During Republican administrations, the year during the term (first, second, third, fourth) is a powerful determinant of economic growth. Counting the election year as year 0, year 4 is always one of strong growth and years 2 and 3 of weaker growth. There is a fair amount of variation within the columns, but no particular second or third year is as high as the average fourth year, nor any individual fourth year as low as the average second or third year. Nor is any second or third year as high as the following fourth year. The ranking of the first year is not reliable; it can be the highest or the lowest in growth.

Election YearOffset
+1 +2+3+4
1968 3.09% 0.17% 3.36% 5.29%
1972 5.76 -0.50 -0.19 5.33
1980 2.52 -1.94 4.52 7.19
1984 4.13 3.47 3.38 4.13
1988 3.54 1.88 -0.17 3.33
2000 0.75 1.60 2.70 4.22
Mean 3.30 0.78 2.27 4.91
Standard Deviation 1.67 1.92 1.98 1.35

The mean economic growth for all years with a Republican president from 1960 to 2004 is 2.81.

This pattern is unlikely to be caused by chance. For a fuller analysis, see Alternative Explanations.



While I'll leave the statistical analysis there, a few comments on the exceptional nature of economic performance during presidential election years of Republican administrations might be in order Four percent, or better, might be considered "good growth." (4% is something close to the median rate.) The economy performed that well during five (of six) fourth years of Republican administrations and only three (of 18) other years. Were growth even for the four years of a presidential term, 25% (very slightly less, due to compounding) of the growth would occur during the fourth year of the term. In fact, all six Republican terms had more than 25% of their growth in the fourth year. Five of the six had more than 30% of their growth during the fourth year.

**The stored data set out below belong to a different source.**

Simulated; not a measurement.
{"formula": "SbH3F8", "space_group": "P2_1", "property": "relaxed structure and formation energy", "method": {"name": "r²SCAN+rVV10", "program": "dft", "known_error": "On molecular and organic crystals with hydrogen in our tests, none with a Hubbard U, it put 14 formation energies 0.1 eV per atom below their measured enthalpies, and made volumes 5% too small, on average. Its competing phases and elements may have used any of our builds. Put on one zero, their energies agreed within 0.13 meV per atom in nine of ten, but about one magnetic run in fifty ended in another state."}, "notes": ["The values with spin–orbit coupling rest on a further run, with no atom moved. All the others leave it out.", "The hull is built from a list of measured and predicted phases of these elements, in the same method. Most of those were relaxed by a learned potential and then loosely by DFT, which in a few left the potential's cell as it was.", "The formation energy leaves out zero-point energy, which matters with so much hydrogen.", "The cohesive energy is relative to free atoms, and not to free molecules.", "A label such as H1 counts that element's sites, in the structure's order.", "The formation energy is relative to rhombohedral Sb, H₂ molecules and F₂ molecules.", "In a crystal of molecules, the gap in r²SCAN+rVV10 was typically 35 to 45% narrower than by G₀W₀ in our tests."], "caution": "Some of these results are doubtful; see the notes after them.", "structure": {"cell": {"a": 4.915, "b": 11.159, "c": 5.292, "beta": 114.21}, "sites": [["Sb", "2a", 0.1649, 0, 0.2372], ["H", "2a", 0.2365, 0.2792, 0.7997], ["H", "2a", 0.2551, 0.8256, 0.6792], ["H", "2a", 0.3912, 0.1885, 0.5895], ["F", "2a", -0.0554, 0.8553, 0.1029], ["F", "2a", 0.0939, 0.5948, 0.0494], ["F", "2a", 0.084, 0.7821, 0.6574], ["F", "2a", 0.0311, 0.5326, 0.5347], ["F", "2a", 0.4078, 0.1498, 0.408], ["F", "2a", 0.4014, 0.2276, 0.8081], ["F", "2a", 0.4535, 0.9127, 0.534], ["F", "2a", 0.4021, 0.9774, 0.0412]], "relaxed_in": "r²SCAN+rVV10", "before_relaxation": {"source": "a calculated one from the Alexandria database", "space_group": "P2_1", "cell": {"a": 5.147, "b": 11.632, "c": 5.82, "beta": 94.99}, "sites": [["Sb", "2a", 0.1617, 0, 0.2376], ["H", "2a", 0.1757, 0.292, 0.6949], ["H", "2a", 0.2155, 0.858, 0.6788], ["H", "2a", 0.3188, 0.2045, 0.4668], ["F", "2a", 0.0124, 0.8433, 0.2127], ["F", "2a", 0.0171, 0.5528, 0.0385], ["F", "2a", 0.1051, 0.7986, 0.7283], ["F", "2a", 0.1089, 0.5464, 0.5832], ["F", "2a", 0.329, 0.1558, 0.29], ["F", "2a", 0.3375, 0.2467, 0.6428], ["F", "2a", 0.3581, 0.9541, 0.5199], ["F", "2a", 0.445, 0.9531, 0.0742]]}}, "values": {"formation_energy_eV_per_atom": -2.047, "energy_above_hull_meV_per_atom": 20, "cohesive_energy_eV_per_atom": 3.45, "band_gap_eV": 5.54, "gap_is_direct": true, "least_direct_gap_eV": 5.54, "density_g_per_cm3": 3.47, "volume_Å3_per_atom": 11.03, "magnetic_order": "none", "formation_energy_with_spin_orbit_eV_per_atom": -2.043, "band_gap_with_spin_orbit_eV": 5.54, "least_direct_gap_with_spin_orbit_eV": 5.54, "dimensions_of_bonding": 0, "is_polar": true, "nearest_neighbours_Å": {"H–F": 0.94, "Sb–F": 1.86}, "neighbours": {"Sb": "6 F at 1.86 to 2.04 Å [SbF₆ octahedron, angles 85 to 95°]", "H1": "1 F at 0.98 Å, facing 1 F at 1.47 Å (F–H···F 159°)", "H2": "1 F at 0.94 Å, facing 1 F at 1.76 Å (F–H···F 150°)", "H3": "2 F at 1.09 and 1.22 Å (173° apart)", "F1": "1 H at 1.47 Å (bonded to another atom) and 1 Sb at 1.91 Å", "F2, F4 and F8": "1 Sb at 1.86 to 1.87 Å", "F3": "1 H at 0.94 Å", "F5": "1 H at 1.09 Å and 1 Sb at 2.04 Å", "F6": "2 H at 0.98 and 1.22 Å (117° apart)", "F7": "1 H at 1.76 Å (bonded to another atom) and 1 Sb at 1.90 Å"}, "lowest_mixture_of_other_formulas": [{"formula": "SbH7F12", "space_group": "C2/m", "share_of_atoms": 0.714, "formation_energy_eV_per_atom": -1.918, "structure_is_from": "the Materials Project"}, {"formula": "SbF5", "space_group": "I4/m", "share_of_atoms": 0.286, "formation_energy_eV_per_atom": -2.438, "structure_is_by_analogy": true}], "energy_above_that_mixture_meV_per_atom": 20}, "notes_on_the_results": {"notes": ["DFT reaches this structure both by itself and after a learned potential has taken the relaxation's first steps. No distortion of lower symmetry was looked for, except any that an order of spins or orbitals brings, so the crystal may be unstable against one.", "The crystal's relaxation moved far from the starting structure.", "The strongest bonds, judged by their lengths, form separate SbH₂F₇ and HF groups, and the shortest contact between those is H–F at 1.47 Å. That joins two of one kind of part, and not parts of different kinds. Between atoms other than H it is F–F at 2.41 Å.", "No moments survive from a start with parallel spins.", "The band gap is direct, at Γ."]}, "run_times": {"relaxation_and_ground_state": ["The learned potential PET-MAD, first guess at the structure, which DFT may not use (24 atoms): 27 s on 4 vCPUs (Intel Xeon).", "r²SCAN+rVV10 single point, 2 runs (24 atoms, spin-polarised): 6 s (40 k-points) and 6 s (36 k-points) on 16 vCPUs (AMD EPYC).", "r²SCAN+rVV10 single point (24 atoms, 24 k-points): 13 s on 4 vCPUs (Intel Xeon).", "r²SCAN+rVV10 relaxation, 4 runs (24 atoms): from 12 s (24 k-points, 2 steps) to 32 s (40 k-points, 12 steps) on 16 vCPUs, summing to 78 s.", "r²SCAN+rVV10 single point with band energies (24 atoms, 40 k-points, bands at 108 k-points): 16 s on 16 vCPUs (Intel Xeon).", "r²SCAN+rVV10 single point with band energies (24 atoms, 40 k-points, bands at 5 k-points): 20 s on 4 vCPUs (Intel Xeon).", "r²SCAN+rVV10+SOC single point with band energies (24 atoms, 24 k-points, bands at 14 k-points): 20 s on 16 vCPUs (Intel Xeon).", "Together these used 38 vCPU-minutes."]}}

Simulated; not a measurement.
{"formula": "Sc3RhPt2Ga3", "space_group": "P-62m", "property": "optical response and colour of a metal", "method": {"name": "r²SCAN", "program": "dft", "known_error": "In our tests on 21 metals, its reflectance near 633 nm missed the measured one by 4 percentage points in the median, but by 19 to 28 in copper, TiN and AuAl₂, and in an earlier test by 38 in VN."}, "notes": ["The spectrum is that of independent particles, without local fields or spin–orbit coupling. The free electrons' damping isn't calculated, but taken as 0.1 eV. The transitions between bands are smeared by 0.1 eV, and their lifetimes, which would smooth peaks and dips, are left out.", "A reflectance is a flat surface's at normal incidence, and the colour is that of its mirror reflection in daylight. They and ε are means over polarisations. The film is free-standing and has that mean ε, and the sunlight is AM1.5G. The sphere is far smaller than the wavelength, and a value for a range is a mean over photon energy. The dip is the lowest clear local minimum from 390 to 750 nm, and its place is only rough.", "The lowest plasmon is taken as the first energy at which ε₁ rises through zero with an ε₂ under 2, or under 5 if that zero is sharp. The strongest peak of energy loss can lie far higher. Over 8 eV ε₁ often grazes zero, so the plasmon can be many eV wide, and another zero could have counted. Its energy hasn't been tested against measurement."], "values": {"unscreened_plasma_energy_of_free_electrons_eV": 3.28, "polarisation_of_plasmon_and_onset": "none, as they are those of the mean ε", "lowest_plasmon_eV": 14.57, "interband_onset_eV": null, "reflectance_percent": {"450 nm": 45, "550 nm": 50, "633 nm": 48, "650 nm": 48}, "permittivity_at_633_nm": {"ε1": 7.2, "ε2": 17}, "dip_in_reflectance": {"wavelength_nm": 440, "reflectance_percent": 45}, "interband_ε2": {"0.5 eV": 51, "0.75 eV": 42, "1 eV": 26, "1.25 eV": 27, "1.5 eV": 19, "2 eV": 18, "3 eV": 15, "5 eV": 8.8}, "colour_CIELAB": {"L*": 76, "a*": -5, "b*": 4, "C*": 6}, "sunlight_absorbed_by_an_opaque_piece_percent": 46, "daylight_through_a_10_nm_film_percent": 23, "width_of_hyperbolic_range_eV": 0.0, "absorption_of_a_small_sphere_in_water_um2_per_um3": {"400 to 700 nm": 13, "700 to 1350 nm": 6.3}, "mean_interband_ε2_from_800_to_2500_nm": 32}, "structure": {"cell": {"a": 7.278, "c": 3.327}, "sites": [["Sc", "3f", 0.392, 0, 0], ["Rh", "1a", 0, 0, 0], ["Pt", "2d", "1/3", "2/3", 0.5], ["Ga", "3g", 0.7275, 0, 0.5]], "relaxed_in": "r²SCAN", "starting_structure": "a calculated one from the Open Quantum Materials Database"}, "ground_state": {"method": "r²SCAN", "program": "dft", "energy_above_hull_meV_per_atom": 0, "magnetic_order": "none"}, "notes_on_the_results": {"notes": ["The free electrons' plasma energy is 3.28 eV (3.2 across c and 3.4 along c). The mean ε₁ first rises through zero at 0.98 eV, but with an ε₂ of 27 that is too damped to count as a plasmon. The lowest zero that is sharp, or has little loss, is the plasmon at 14.57 eV.", "Up to 8 eV, the mean ε₂ of the transitions between bands has a local peak of 22 at 2.3 eV. It is already over 1 at 0.3 eV, the lowest energy that is looked at, so no onset is given. A clear window, in which it stays under 1 just above the plasmon, is looked for only where the plasmon lies under 5 eV.", "At 633 nm, depending on the polarisation, it reflects 47% across c and 51% along c, a contrast of 5 points by the unrounded values.", "The absorption of a small sphere of it in water has no strong, clear peak between 0.5 and 5 eV, but rises to 58 μm² per μm³ by 5 eV. The sphere's plasmon needs ε₁ near −3.5 and a small ε₂.", "From 0.59 eV to 1.21 eV, ε₁ is negative for one polarisation and positive for another, and that is the widest of several such stretches. But to count as hyperbolic it has to be larger in size than ε₂ in both, and no such range is 0.05 eV wide. Within that stretch it comes nearest at 0.92 eV, where ε is −15 + 28i across c and 15 + 26i along c."]}, "run_times": {"this_property": ["r²SCAN single point with independent-particle optics (9 atoms, 468 k-points, 140 bands, k·p interpolation between the k-points): 1.9 min on 4 vCPUs (AMD EPYC)."]}}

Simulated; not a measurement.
{"formula": "YAgSeS", "space_group": "P2_1", "property": "lattice thermal conductivity", "of": {"temperature_K": 600}, "method": {"name": "the phonons' Boltzmann equation with three-phonon, four-phonon and isotope scattering, and wave-like tunnelling between branches, on forces from r²SCAN", "program": "The DFT code, phono3py 4.13 and FourPhonon 1.3, with our own scripts for the force constants", "known_error": "In our tests near 300 K, some in PBEsol, crystals that were too anharmonic for this method or had imaginary modes came out at 0.3 to 4 times the measured value."}, "notes": ["Se and S are ordered here on sites with like surroundings, over which a real sample may mix them at random. The conductivity is the ordered model's. Scattering by disorder is left out, so the disordered alloy's may be several times lower, above all where it mixes unlike masses.", "Wavevectors q are in the reciprocal axes of the conventional cell.", "The remaining notes are on the crystal's structure and ground state.", "r²SCAN puts Cu's and Ag's filled d levels too high, so such a compound's gap is typically 0.6 to 1.1 eV too narrow, and can close."], "caution": "Some of these results are doubtful; see the notes after them.", "structure": {"cell": {"a": 4.185, "b": 6.666, "c": 6.667, "beta": 91.06}, "sites": [["Ag", "2a", 0.0009, 0, 0.2519], ["Y", "2a", 0.2267, 0.4922, 0.2648], ["Se", "2a", 0.2782, 0.1967, 0.9499], ["S", "2a", 0.261, 0.7945, 0.5489]], "relaxed_in": "r²SCAN", "starting_structure": "a calculated one from the Open Quantum Materials Database"}, "values": {"conductivity_W_per_m_K": null}, "ground_state": {"method": "r²SCAN", "program": "dft", "energy_above_hull_meV_per_atom": 20, "magnetic_order": "none"}, "notes_on_the_results": {"notes": ["The conductivity isn't settled, since in displacements as large as thermal motion's at 600 K the cubic forces are 31.7% of the harmonic ones, and we trust force constants of the lattice at rest only up to 30%. The fitted force constants give no imaginary phonon.", "Its phonons' widths are on average 9.4% of their frequencies, where we trust this perturbation theory only up to 8%. The solution itself came to 0.80 W/(m K), as a mean over directions. That and the figures below may be far off, and count as no values. In our tests, crystals that were too anharmonic mostly came out at 0.4 to 0.9 times their measured conductivities, but CuI at 4 times. The force constants were fitted to the forces in 178 randomly displaced supercells, with Born charges found by perturbation theory with r²SCAN.", "By direction, the solution came to 0.78 W/(m K) along a, 0.82 along b and 0.79 along c, and its principal values are 0.73, 0.82 and 0.84. The lowest lies 39° from the normal to b and c.", "The heat capacity is 1.76 MJ/(m³ K). In displacements as large as classical thermal motion's, the cubic forces are 32% of the harmonic ones. The strongest bonds set that figure, which says little of a loosely held atom. Over all the modes, most of which carry little heat, the phonons' widths are on average 9.4% of their frequencies. Four-phonon collisions make 25% of the scattering of those that carry the heat.", "Half of the heat is carried by phonons below 34 cm⁻¹, and nine tenths below 135, in a spectrum that reaches 312. Half is carried by free paths of over 7.4 nm, in modes that hold 0.65% of the heat capacity. Half is carried by phonons that are faster than 1.9 km/s, and half by those that live longer than 3.6 ps. These medians follow whichever modes still carry the heat, so more scattering can raise them.", "By frequency, in steps of 20 cm⁻¹ from zero, the shares of the heat are 26, 30, 13, 6, 6, 8, 3, 2, 2 and 1%, with 5% above 200. By branch, counted from the lowest at each wavevector, the first 6 carry 25, 21, 15, 7, 1 and 1%, and the other 18 together 28%.", "These are the 8 modes with the largest shares of the heat on this mesh of 1,215 wavevectors, each with its number of equivalent wavevectors, its frequency, speed and lifetime, and their joint share: branch 1 at q = (1/15, 0, 0), ×2, 12 cm⁻¹, 2.2 km/s, 60 ps, 3.5%; branch 2 at q = (1/15, 0, 0), ×2, 13 cm⁻¹, 2.2 km/s, 56 ps, 3.3%; branch 1 at q = (0, 1/9, 0), ×2, 13 cm⁻¹, 2.3 km/s, 49 ps, 3.1%; branch 3 at q = (1/15, 0, 0), ×2, 21 cm⁻¹, 3.8 km/s, 18 ps, 3.1%; branch 1 at q = (0, 0, 1/9), ×2, 13 cm⁻¹, 2.2 km/s, 47 ps, 2.9%; branch 1 at q = (1/15, 1/9, 0), ×4, 16 cm⁻¹, 2.0 km/s, 27 ps, 2.2%; branch 2 at q = (0, 1/9, 1/9), ×4, 18 cm⁻¹, 2.1 km/s, 23 ps, 2.1%; branch 3 at q = (0, 0, 1/9), ×2, 23 cm⁻¹, 3.9 km/s, 10 ps, 1.9%. The modes nearest Γ also stand for the longer waves that the mesh misses, so their shares, and those of the lowest frequencies, depend on the mesh. The four-phonon rates are sampled at random, so the lifetime and share of a mode that is scattered mostly that way can be far off.", "It would be 26% higher without four-phonon scattering, the same with one isotope of each element, and the same by relaxation times. Tunnelling between modes gives 30% of it, or 0.24 W/(m K), which is left out of the shares of the heat above. Our own correction for the longest sound waves, which phono3py's mesh samples poorly, gives 10% of the conductivity. In grains of 100 nm, whose walls scatter every phonon, it is 0.69 W/(m K), or 86% as much. That includes 0.24 W/(m K) of tunnelling, which was calculated again with the walls' scattering added to the modes' widths. Of the heat in those grains, tunnelling aside, half is carried below 44 cm⁻¹ and nine tenths below 147, and the lowest three branches carry 53%. With tunnelling, the conductivity within such a grain is 0.64 W/(m K) along a, 0.73 along b and 0.70 along c. Tunnelling isn't calculated again for the mean values without four-phonon scattering and with one isotope of each element, but is held at 0.24 W/(m K).", "By the fitted force constants, the lowest optical mode at Γ is 36 cm⁻¹, moving the atoms mostly along a, with 93% of its kinetic energy on Ag; and the lowest mode of the waves that double the cell, at q = (1/2, 0, 0), is 34 cm⁻¹, moving the atoms mostly along a, with 95% of its kinetic energy on Ag. Under 40 cm⁻¹ the fit can be off by tens of cm⁻¹, and can hide a weak instability. A mode can be low because its atoms are heavy, so these shares needn't show which atom is held most loosely.", "At 600 K its phonons are strongly damped. Heat then also shifts their frequencies, which is left out, and can change the value by a third or more.", "A separate calculation of its harmonic spectrum, by frozen waves, found no imaginary mode at its own wavevectors."]}, "run_times": {"this_property": ["Drawing of randomly displaced supercells: 1 s on 4 vCPUs (AMD EPYC).", "r²SCAN single point, 120 runs: from 7 s (40 atoms, 2×2×2 k-mesh) to 22 s (40 atoms, 3×3×3 k-mesh) on 16 vCPUs (AMD EPYC), summing to 23 min.", "r²SCAN single point, 62 runs: from 17 s (24 atoms, 12 k-points) to 30 s (24 atoms, 18 k-points) on 4 vCPUs (AMD EPYC), summing to 26 min.", "r²SCAN DFPT permittivity and Born charges with their ground state (8 atoms, 128 k-points, further k-points of its own for the field's response): 32 s on 16 vCPUs (AMD EPYC).", "phono3py and FourPhonon, phonon Boltzmann transport with three-phonon scattering and randomly sampled four-phonon processes, after a fit of force constants to given forces (8 atoms, 1,215 three-phonon q-points): 6.2 min on 16 vCPUs (AMD EPYC).", "Together these used 9.7 vCPU-hours."]}}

As the fourth year is the presidential election year, the hypothesis that this pattern is a result of deliberate, planned, action tempts one. Further consideration makes this hypothesis less persuasive. The second year is , after all, a year of Congressional elections. The president wants and needs more congressmen of his party. On the other hand, he has less reason to want a successor of his party. Moreover, two of the three slowest fourth-year growths were when incumbents were running -- including the weakest growth of all.